Politics Plaguing Proliferating Calls for Bush Administration Abuse Investigations

Bill Lindner
Storm clouds are reportedly brewing over the ongoing argument of whether or not to set up some sort of investigatory entity to expose the numerous violations of federal law committed by the Bush administration in pursuing the Global War On Terror (GWOT) and whether or not to charge them with crimes.

President Barack Obama -- who campaigned for the presidency on 'change we can believe in' has decidedly gone with more of the same on several controversial Bush administration policies -- is once again putting politics over the people -- and Congress, who repeatedly capitulated to all the illegal policies and actions of the Bush administration -- is split on hiding the truth from the people and protecting the most corrupt administration ever illicitly thrust upon the American people.

Pursuing the Bush administration abuses is a political hot potato for President Obama. Congressional Republicans are playing political games -- threatening the future because of their involvement in the past.

Some warn that investigating the intelligence agency interrogation tactics authorized by the Bush administration upper echelons could damage U.S. intelligence efforts and lower morale in the intelligence community, exposing the nation to greater danger. U.S. intelligence has been damaged for decades.

Some Democrats in Congress are calling for a "truth commission" to expose the abuses of the Bush administration -- with the possibility of offering immunity in exchange for testimony -- while others are calling for criminal prosecutions.

McClatchy News reports that Democrats are also pressing Obama's Justice Department to make public a report, that began under the Bush administration, on officials who crafted the delusional legal justifications for using controversial interrogation methods, and proposing legislation to tighten what presidents can claim as "state secrets."

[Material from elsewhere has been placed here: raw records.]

O 7.554 6.597 9.019
O 5.256 5.205 9.345
O 9.073 1.956 9.444
O 1.53 8.291 9.472
Ir 5.764 7.078 9.687
O 4.297 2.749 9.882
O 0.561 5.787 10.001
O 6.153 8.987 9.982
Ru 0.221 0.271 10.084
O 2.005 1.148 10.345
Ru 6.026 3.653 10.253
Ru 2.357 6.641 10.253
O 4.032 7.631 10.448
O 7.858 4.407 10.527
Ru 2.476 3.033 10.609
Ru 6.381 0.092 10.767
Ru -1.197 6.251 10.786
O -0.806 8.181 10.928
O 6.819 1.998 11.04
O 2.993 4.951 11.019
Ir 8.651 2.732 11.219
Ir 0.92 9.091 11.227
O 6.655 6.743 11.438
O 4.61 0.547 11.461
O 0.783 3.475 11.528
O 9.358 1.003 11.876
O 1.769 7.458 11.961
O 5.566 4.248 12.072
O 3.301 2.845 12.391
O -0.397 5.89 12.516
O 5.117 9.054 12.505
Ir 3.791 4.712 12.794
O 2.287 0.355 13.011
O 8.3 3.402 13.022
Ru 4.106 1.253 13.165
O 4.18 6.61 13.157
Ru 6.003 7.387 13.223
Ru 0.43 4.191 13.418
Ru 0.464 0.79 13.625
O 2.095 5.246 13.643
O 7.773 8.312 13.556
O 5.863 2.034 13.706
Ru 6.549 3.898 13.695
Ru 2.383 7.286 13.761
O 6.934 5.811 13.996
O 1.002 2.552 14.064
O 2.925 9.167 14.102
Ir -0.932 6.689 14.215
Ir 6.832 0.353 14.28
O 8.512 1.124 14.522
O 4.687 4.261 14.576
O 0.739 7.538 14.554
O -0.301 4.991 14.947
O 5.374 8.091 14.894
H 4.73 5.058 15.123

A (11-21) slab (9 Ir, 54 O and 18 Ru atoms, net moment 2.7 μB), relaxed in r2SCAN with the first 42 atoms held:
81
Lattice="9.6885 0 0 -1.9624 9.4877 0 0 0 23.4925" pbc="T T F"
O -0.244 5.002 6.048
O 5.425 8.1 6.116
O 0.778 7.551 6.445
O 8.582 1.112 6.471
O 4.785 4.274 6.6
Ir 6.89 0.355 6.728
Ir -0.884 6.691 6.792
O 1.068 2.56 6.934
O 2.971 9.195 6.855
O 6.988 5.837 7.027
Ru 2.427 7.315 7.231
O 5.947 2.035 7.278
Ru 6.535 3.92 7.264
Ru 0.533 0.792 7.365
O 2.152 5.288 7.369
O 7.827 8.313 7.454
Ru 0.47 4.195 7.574
Ru 4.151 1.305 7.781
Ru 6.04 7.394 7.789
O 8.37 3.417 7.95
O 4.221 6.635 7.891
O 2.366 0.386 8.017
Ir 3.838 4.746 8.209
O -0.358 5.911 8.497
O 5.139 9.066 8.506
O 3.336 2.872 8.599
O 5.633 4.238 8.915
O 1.821 7.476 9.019
O 9.437 1.006 9.104
O 4.602 0.552 9.475
O 0.792 3.501 9.472
O 6.656 6.744 9.581
Ir 8.674 2.72 9.756
Ir 0.932 9.077 9.797
O 6.841 1.988 9.978
O 3.009 4.944 10.018
O -0.815 8.185 10.128
Ru 6.363 0.093 10.232
Ru -1.198 6.249 10.232
Ru 2.479 3.044 10.395
O 7.845 4.393 10.439
O 4.032 7.631 10.544
O 2.021 1.139 10.664
Ru 6.021 3.631 10.76
Ru 2.353 6.637 10.788
Ru 0.244 0.278 10.947
O 6.17 9.012 11.048
O 4.25 2.765 11.148
O 0.56 5.788 11.147
Ir 5.773 7.115 11.316
O 1.533 8.304 11.539
O 9.105 1.984 11.559
O 5.26 5.243 11.61
O 5.71 0.425 12.048
O 7.568 6.627 11.984
O 1.605 3.377 12.062
O 6.544 2.959 12.55
O 2.71 5.863 12.564
O -1.084 9.127 12.653
Ir 4.818 2.017 12.897
Ir 0.93 5.041 12.983
O 4.908 7.39 13.079
Ru 8.298 2.437 13.218
O 3.052 1.209 13.32
O 8.756 4.344 13.302
Ru 4.478 5.409 13.375
Ru 0.795 8.661 13.416
O 7.928 0.551 13.73
O 3.938 3.567 13.747
O 0.107 6.698 13.657
Ru 4.175 9.115 13.736
Ru 7.807 6.062 13.801
Ru 2.02 2.851 13.852
O 0.298 1.921 14.123
O 2.489 8.337 14.063
O 6.163 5.254 14.167
Ir -1.927 9.414 14.379
O 5.602 1.314 14.513
O 7.244 7.625 14.635
O 1.508 4.399 14.774
O -0.137 9.075 15

A (11-21) slab with O added as an adsorbate (9 Ir, 55 O and 18 Ru atoms, net moment 3.1 μB), relaxed in r2SCAN with the first 40 atoms held:
82
Lattice="9.6885 0 0 -1.9624 9.4877 0 0 0 23.4925" pbc="T T F"
O -0.142 9.053 6.025
O 1.504 4.353 6.393
O 7.23 7.58 6.36
O 5.588 1.227 6.501
Ir 7.741 9.362 6.636
O 0.296 1.863 6.832
O 6.126 5.21 6.81
O 2.473 8.238 6.933
Ru 2.054 2.705 7.096
O 3.935 3.474 7.23
Ru 7.775 6.019 7.201
Ru 4.165 9.029 7.238
O 7.912 0.507 7.266
O 0.055 6.701 7.402
Ru 4.442 5.348 7.605
Ru 0.789 8.609 7.607
O 3.082 1.084 7.754
Ru 8.279 2.4 7.78
O 8.731 4.327 7.755
O 4.889 7.314 7.924
Ir 4.815 1.949 8.123
Ir 0.88 5.079 8.125
O -1.108 9.12 8.366
O 6.522 2.922 8.453
O 2.687 5.855 8.468
O 1.67 3.365 8.829
O 5.705 0.348 8.915
O 7.554 6.597 9.019
O 5.256 5.205 9.345
O 9.073 1.956 9.444
O 1.53 8.291 9.472
Ir 5.764 7.078 9.687
O 4.297 2.749 9.882
O 0.561 5.787 10.001
O 6.153 8.987 9.982
Ru 0.221 0.271 10.084
O 2.005 1.148 10.345
Ru 6.026 3.653 10.253
Ru 2.357 6.641 10.253
O 4.032 7.631 10.448
O 7.864 4.399 10.524
Ru 2.479 3.038 10.611
Ru 6.383 0.093 10.762
Ru -1.193 6.242 10.789
O -0.814 8.177 10.93
O 6.827 1.996 11.026
O 2.993 4.957 11.01
Ir 8.654 2.735 11.232
Ir 0.913 9.081 11.221
O 6.662 6.739 11.429
O 4.605 0.531 11.466
O 0.79 3.468 11.529
O 9.365 1.002 11.878
O 1.769 7.451 11.966
O 5.625 4.234 12.052
O 3.323 2.846 12.391
O -0.367 5.895 12.516
O 5.132 9.046 12.506
Ir 3.854 4.707 12.785
O 2.3 0.357 12.999
O 8.353 3.406 13.053
O 4.222 6.6 13.087
Ru 4.114 1.247 13.158
Ru 6.023 7.37 13.217
Ru 0.444 4.172 13.431
Ru 0.475 0.778 13.626
O 2.153 5.267 13.629
O 7.788 8.296 13.562
O 5.871 1.98 13.667
Ru 2.412 7.263 13.751
Ru 6.516 3.871 13.953
O 6.961 5.85 14.004
O 1.028 2.534 14.068
O 2.942 9.146 14.098
Ir -0.899 6.678 14.215
Ir 6.843 0.334 14.271
O 4.745 4.278 14.435
O 8.53 1.079 14.51
O 0.765 7.55 14.533
O -0.2 5.021 14.949
O 5.371 8.078 14.879
O 7.125 3.514 15.52

A (11-21) slab with O added as an adsorbate (9 Ir, 55 O and 18 Ru atoms, net moment 3.5 μB), relaxed in r2SCAN with the first 40 atoms held:
82
Lattice="9.6885 0 0 -1.9624 9.4877 0 0 0 23.4925" pbc="T T F"
O -0.142 9.053 6.025
O 1.504 4.353 6.393
O 7.23 7.58 6.36
O 5.588 1.227 6.501
Ir 7.741 9.362 6.636
O 0.296 1.863 6.832
O 6.126 5.21 6.81
O 2.473 8.238 6.933
Ru 2.054 2.705 7.096
O 3.935 3.474 7.23
Ru 7.775 6.019 7.201
Ru 4.165 9.029 7.238
O 7.912 0.507 7.266
O 0.055 6.701 7.402
Ru 4.442 5.348 7.605
Ru 0.789 8.609 7.607
O 3.082 1.084 7.754
Ru 8.279 2.4 7.78
O 8.731 4.327 7.755
O 4.889 7.314 7.924
Ir 4.815 1.949 8.123
Ir 0.88 5.079 8.125
O -1.108 9.12 8.366
O 6.522 2.922 8.453
O 2.687 5.855 8.468
O 1.67 3.365 8.829
O 5.705 0.348 8.915
O 7.554 6.597 9.019
O 5.256 5.205 9.345
O 9.073 1.956 9.444
O 1.53 8.291 9.472
Ir 5.764 7.078 9.687
O 4.297 2.749 9.882
O 0.561 5.787 10.001
O 6.153 8.987 9.982
Ru 0.221 0.271 10.084
O 2.005 1.148 10.345
Ru 6.026 3.653 10.253
Ru 2.357 6.641 10.253
O 4.032 7.631 10.448
O 7.868 4.404 10.525
Ru 2.495 3.031 10.622
Ru 6.334 0.089 10.775
Ru -1.195 6.25 10.784
O -0.824 8.174 10.909
O 6.806 2.003 11.042
O 2.987 4.958 11.012
Ir 8.655 2.731 11.226
Ir 0.922 9.093 11.208
O 6.66 6.74 11.432
O 0.788 3.479 11.515
O 4.587 0.547 11.584
O 9.373 1.006 11.882
O 1.759 7.461 11.957
O 5.597 4.259 12.07
O 3.314 2.86 12.449
O -0.366 5.908 12.508
O 5.151 9.078 12.475
Ir 3.82 4.739 12.801
O 2.336 0.376 12.954
O 8.336 3.435 13.023
O 4.2 6.643 13.092
Ru 6.027 7.404 13.216
Ru 0.442 4.202 13.411
Ru 4.032 1.343 13.481
Ru 0.503 0.797 13.615
O 2.132 5.286 13.641
O 7.813 8.323 13.552
Ru 6.517 3.928 13.726
Ru 2.419 7.303 13.742
O 5.937 2.063 13.802
O 0.99 2.559 14.021
O 6.984 5.859 13.969
O 3.004 9.14 14.107
Ir -0.892 6.697 14.208
Ir 6.876 0.347 14.254
O 4.809 4.372 14.401
O 8.55 1.121 14.521
O 0.774 7.558 14.529
O -0.268 5.008 14.942
O 5.422 8.094 14.888
O 3.426 1.711 15.021

A (11-21) slab with CH3 added as an adsorbate (1 C, 3 H, 9 Ir, 54 O and 18 Ru atoms, net moment 2 μB), relaxed in r2SCAN with the first 42 atoms held:
85
Lattice="9.6885 0 0 -1.9624 9.4877 0 0 0 23.4925" pbc="T T F"
O -0.244 5.002 6.048
O 5.425 8.1 6.116
O 0.778 7.551 6.445
O 8.582 1.112 6.471
O 4.785 4.274 6.6
Ir 6.89 0.355 6.728
Ir -0.884 6.691 6.792
O 1.068 2.56 6.934
O 2.971 9.195 6.855
O 6.988 5.837 7.027
Ru 2.427 7.315 7.231
O 5.947 2.035 7.278
Ru 6.535 3.92 7.264
Ru 0.533 0.792 7.365
O 2.152 5.288 7.369
O 7.827 8.313 7.454
Ru 0.47 4.195 7.574
Ru 4.151 1.305 7.781
Ru 6.04 7.394 7.789
O 8.37 3.417 7.95
O 4.221 6.635 7.891
O 2.366 0.386 8.017
Ir 3.838 4.746 8.209
O -0.358 5.911 8.497
O 5.139 9.066 8.506
O 3.336 2.872 8.599
O 5.633 4.238 8.915
O 1.821 7.476 9.019
O 9.437 1.006 9.104
O 4.602 0.552 9.475
O 0.792 3.501 9.472
O 6.656 6.744 9.581
Ir 8.674 2.72 9.756
Ir 0.932 9.077 9.797
O 6.841 1.988 9.978
O 3.009 4.944 10.018
O -0.815 8.185 10.128
Ru 6.363 0.093 10.232
Ru -1.198 6.249 10.232
Ru 2.479 3.044 10.395
O 7.845 4.393 10.439
O 4.032 7.631 10.544
O 2.02 1.139 10.664
Ru 6.024 3.627 10.762
Ru 2.352 6.638 10.783
Ru 0.246 0.276 10.951
O 6.172 9.008 11.046
O 4.261 2.751 11.118
O 0.562 5.792 11.145
Ir 5.777 7.109 11.3
O 1.536 8.307 11.536
O 9.106 1.98 11.558
O 5.254 5.241 11.605
O 7.567 6.624 11.983
O 5.731 0.451 12.088
O 1.606 3.389 12.059
O 6.563 2.989 12.565
O 2.715 5.887 12.568
O -1.074 9.129 12.658
Ir 4.824 2.054 12.861
Ir 0.936 5.055 12.986
O 4.958 7.398 13.065
Ru 8.311 2.443 13.22
O 3.07 1.224 13.319
O 8.766 4.349 13.311
Ru 4.484 5.416 13.378
Ru 0.808 8.677 13.401
O 7.927 0.546 13.747
O 3.929 3.592 13.728
O 0.122 6.715 13.654
Ru 4.236 9.039 13.732
Ru 2.022 2.864 13.846
Ru 7.813 6.069 13.804
O 0.31 1.926 14.126
O 2.516 8.381 14.059
O 6.159 5.264 14.18
Ir -1.91 9.418 14.395
O 5.607 1.368 14.593
O 7.27 7.625 14.663
O 1.514 4.412 14.779
O -0.11 9.1 15.001
H 3.963 0.808 15.758
C 4.874 1.409 15.81
H 4.624 2.449 16.033
H 5.518 1.021 16.603

A (11-21) slab with CH3 added as an adsorbate (1 C, 3 H, 9 Ir, 54 O and 18 Ru atoms, net moment 4.7 μB), relaxed in r2SCAN with the first 40 atoms held:
85
Lattice="9.6885 0 0 -1.9624 9.4877 0 0 0 23.4925" pbc="T T F"
O -0.142 9.053 6.025
O 1.504 4.353 6.393
O 7.23 7.58 6.36
O 5.588 1.227 6.501
Ir 7.741 9.362 6.636
O 0.296 1.863 6.832
O 6.126 5.21 6.81
O 2.473 8.238 6.933
Ru 2.054 2.705 7.096
O 3.935 3.474 7.23
Ru 7.775 6.019 7.201
Ru 4.165 9.029 7.238
O 7.912 0.507 7.266
O 0.055 6.701 7.402
Ru 4.442 5.348 7.605
Ru 0.789 8.609 7.607
O 3.082 1.084 7.754
Ru 8.279 2.4 7.78
O 8.731 4.327 7.755
O 4.889 7.314 7.924
Ir 4.815 1.949 8.123
Ir 0.88 5.079 8.125
O -1.108 9.12 8.366
O 6.522 2.922 8.453
O 2.687 5.855 8.468
O 1.67 3.365 8.829
O 5.705 0.348 8.915
O 7.554 6.597 9.019
O 5.256 5.205 9.345
O 9.073 1.956 9.444
O 1.53 8.291 9.472
Ir 5.764 7.078 9.687
O 4.297 2.749 9.882
O 0.561 5.787 10.001
O 6.153 8.987 9.982
Ru 0.221 0.271 10.084
O 2.005 1.148 10.345
Ru 6.026 3.653 10.253
Ru 2.357 6.641 10.253
O 4.032 7.631 10.448
O 7.857 4.407 10.527
Ru 2.477 3.033 10.609
Ru 6.381 0.09 10.765
Ru -1.196 6.251 10.786
O -0.807 8.18 10.929
O 6.82 1.997 11.038
O 2.995 4.957 11.019
Ir 8.65 2.733 11.22
Ir 0.92 9.089 11.226
O 6.655 6.739 11.437
O 4.61 0.544 11.459
O 0.783 3.476 11.528
O 9.358 1.004 11.875
O 1.768 7.458 11.961
O 5.561 4.242 12.076
O 3.301 2.841 12.392
O -0.398 5.887 12.514
O 5.119 9.045 12.499
Ir 3.786 4.707 12.799
O 2.294 0.354 13.012
O 8.298 3.402 13.025
Ru 4.115 1.249 13.162
O 4.183 6.604 13.157
Ru 6.004 7.378 13.22
Ru 0.425 4.189 13.418
Ru 0.471 0.789 13.622
O 2.086 5.238 13.648
O 7.777 8.313 13.552
O 5.885 2.011 13.687
Ru 6.544 3.886 13.702
Ru 2.382 7.281 13.76
O 6.925 5.799 13.995
O 1.009 2.552 14.065
O 2.932 9.162 14.097
Ir -0.938 6.686 14.212
Ir 6.845 0.341 14.276
O 8.522 1.119 14.525
O 4.668 4.16 14.546
O 0.738 7.526 14.556
O -0.308 4.984 14.95
O 5.389 8.087 14.901
H 4.796 5.923 15.67
C 4.471 4.883 15.755
H 3.411 4.841 16.014
H 5.048 4.389 16.54

A (11-21) slab with CH3 added as an adsorbate (1 C, 3 H, 9 Ir, 54 O and 18 Ru atoms, net moment 3.3 μB), relaxed in r2SCAN with the first 40 atoms held:
85
Lattice="9.6885 0 0 -1.9624 9.4877 0 0 0 23.4925" pbc="T T F"
O -0.142 9.053 6.025
O 1.504 4.353 6.393
O 7.23 7.58 6.36
O 5.588 1.227 6.501
Ir 7.741 9.362 6.636
O 0.296 1.863 6.832
O 6.126 5.21 6.81
O 2.473 8.238 6.933
Ru 2.054 2.705 7.096
O 3.935 3.474 7.23
Ru 7.775 6.019 7.201
Ru 4.165 9.029 7.238
O 7.912 0.507 7.266
O 0.055 6.701 7.402
Ru 4.442 5.348 7.605
Ru 0.789 8.609 7.607
O 3.082 1.084 7.754
Ru 8.279 2.4 7.78
O 8.731 4.327 7.755
O 4.889 7.314 7.924
Ir 4.815 1.949 8.123
Ir 0.88 5.079 8.125
O -1.108 9.12 8.366
O 6.522 2.922 8.453
O 2.687 5.855 8.468
O 1.67 3.365 8.829
O 5.705 0.348 8.915
O 7.554 6.597 9.019
O 5.256 5.205 9.345
O 9.073 1.956 9.444
O 1.53 8.291 9.472
Ir 5.764 7.078 9.687
O 4.297 2.749 9.882
O 0.561 5.787 10.001
O 6.153 8.987 9.982
Ru 0.221 0.271 10.084
O 2.005 1.148 10.345
Ru 6.026 3.653 10.253
Ru 2.357 6.641 10.253
O 4.032 7.631 10.448
O 7.862 4.404 10.528
Ru 2.478 3.033 10.614
Ru 6.399 0.073 10.774
Ru -1.201 6.247 10.795
O -0.813 8.184 10.934
O 6.823 1.991 11.042
O 2.975 4.959 11.02
Ir 8.653 2.731 11.226
Ir 0.92 9.091 11.23
O 6.648 6.746 11.442
O 4.622 0.535 11.476
O 0.785 3.472 11.533
O 9.361 1.003 11.88
O 1.771 7.465 11.97
O 5.566 4.235 12.072
O 3.311 2.85 12.399
O -0.387 5.902 12.519
O 5.157 9.044 12.455
Ir 3.785 4.733 12.817
O 2.289 0.36 13.014
O 8.314 3.419 13.03
O 4.16 6.636 13.132
Ru 4.131 1.252 13.177
Ru 5.954 7.447 13.22
Ru 0.418 4.172 13.431
Ru 0.451 0.777 13.634
O 7.74 8.297 13.574
O 5.885 1.99 13.738
Ru 6.47 3.894 13.724
O 2.1 5.264 13.651
Ru 2.36 7.288 13.781
O 6.902 5.838 13.979
O 0.997 2.54 14.074
O 2.919 9.166 14.134
Ir -0.97 6.661 14.214
O 4.735 4.248 14.415
Ir 6.812 0.316 14.453
O 8.527 1.074 14.55
O 0.708 7.515 14.549
O -0.323 4.976 14.946
O 5.355 8.051 14.972
C 6.398 0.892 16.376
H 5.387 1.3 16.42
H 7.118 1.646 16.696
H 6.472 0.017 17.022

President Obama hasn't yet said whether or not he'll support a truth commission, but has been evasive as far as pursuing criminal charges, preferring to look forward and leave the past behind. If he plans on running for a second term, he may want to look back.

Still Putting Politics Above The People

Republicans are threatening political war if Obama pushes for a truth commission or prosecutions of Bush administration officials, saying they'll read it as an abdication of Obama's promised bipartisanship.

According to McClatchy News, Senator Kit Bond of Missouri, said "I don't think the Obama administration would want to have a truth commission to go back after he leaves office and the Republicans regain control, to see what he did," and "that's third world country-type stuff where you go in and prosecute; if you lose an election you get prosecuted. That has never been the American way. I think that the people of America would understand that that's not how this country is supposed to work."

Bond is one of the many corrupt Senators who aided and abetted the lawless Bush regime for the past eight years, and as usual, is lying to save his butt. Bond argues that airing interrogation details and any broad threat of prosecutions would be devastating to future intelligence-gathering, would embolden terrorists and could end up being unreliable.

Using the failed terror tactics of the past eight years of rule under the Bush administration coupled with the usual delusional logic of the Republican party, Bond goes on to continue that immunizing one person to get get them to rat will flow over to everyone else who isn't the rat and you won't get reliable information, and that bringing in the people from the CIA responsible for carrying out the dubious interrogations -- operating under orders from the Bush administration under skewered legal advice -- would be shocking and the impact on the intelligence community would be severe.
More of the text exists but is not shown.